1 billion Christmas Cards will end up in bins – the equivalent of 33 million trees! What to do? Send e-cards and make a donation to an environmental charity instead – or if you must send cards, choose cards that use recycled paper!
Glitter is an enemy as far as the environment is concerned. Glitter in your recycling often sees a whole bin being rejected and thrown away instead. Glitter can clog up recycling machinery which contaminates the batch. What to do? Avoid packaging and cards that use glitter altogether – it’s not needed to have a good time!
Many small plastic toys from cheap crackers will wind up in the bin – plus there is plastic on many food items these days. Christmas jumpers, too, are often made from plastic and are rarely used for more than one season, What to do? Avoid choosing food in black plastic trays as they can’t be recycled, and think about making your own crackers with gifts that won’t just be thrown in the bin – or buy more expensive ones that are recyclable and have higher quality gifts that won’t be discarded with the napkins – and while we are on the subject, think about using reuseable napkins. As for Christmas jumpers, if you really need one, try to wear it for more than one year and try to choose one made from natural fabrics.

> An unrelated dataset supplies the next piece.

{"formula": "aluminum nitride", "sg": "R3m", "case": "+1.6% [0001] uniaxial strain, lateral dimensions fixed", "xc": "HSE06+BSE", "refractive index n at 589 nm with electron-hole interaction": 2.180, "experimental value": "unstrained AlN (wurtzite, P63mc): refractive index = 2.2 (300 K)"}
{"formula": "Al₃BN₄", "sg": "P4̄3m", "case": "under biaxial strain of +1% in the (110) plane", "xc": "HSE06+BSE", "refractive index n at 589 nm with electron-hole interaction": 2.229}
{"formula": "magnesia", "sg": "P3m1", "case": "sheared by +2.4% between the [11̄00] and [112̄0] axes", "xc": "HSE06+BSE", "refractive index n at 589 nm with electron-hole interaction": 1.792, "experimental value": "unstrained MgO (periclase, Fm-3m): refractive index = 1.735 (at 589 nm)"}
{"formula": "BaSr5Si2O10", "sg": "Fmm2", "case": "-2.4% biaxial strain in the (001) plane", "xc": "G0W0+BSE", "refractive index n at 589 nm with electron-hole interaction": 1.881}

Six in ten people say they don’t feel guilty about what they throw away over the festive period – but one in ten admits to arguing with family over the amount of waste they produce, often expensive food that just doesn’t get eaten. What to do? Buy only what you need, and think about the environment by choosing products with recyclable packaging.
Choose gifts carefully – rather than buying stocking fillers you know will wind up in the bin, but fill up space, try to be creative and thoughtful. What to do? You could gift an experience such as tickets for the cinema, a short break, afternoon tea at a hotel or even family membership to CADW, English Heritage or the National Trust. You’ll be remembered long after the season and best of all, no packaging at all!
Christmas is a fun time and nobody wants to be Bah! Humbug – but conscious shopping, conscious recycling and a little bit of thought can truly deliver a wonderful experience that doesn’t come with sour consequences. Merry Christmas!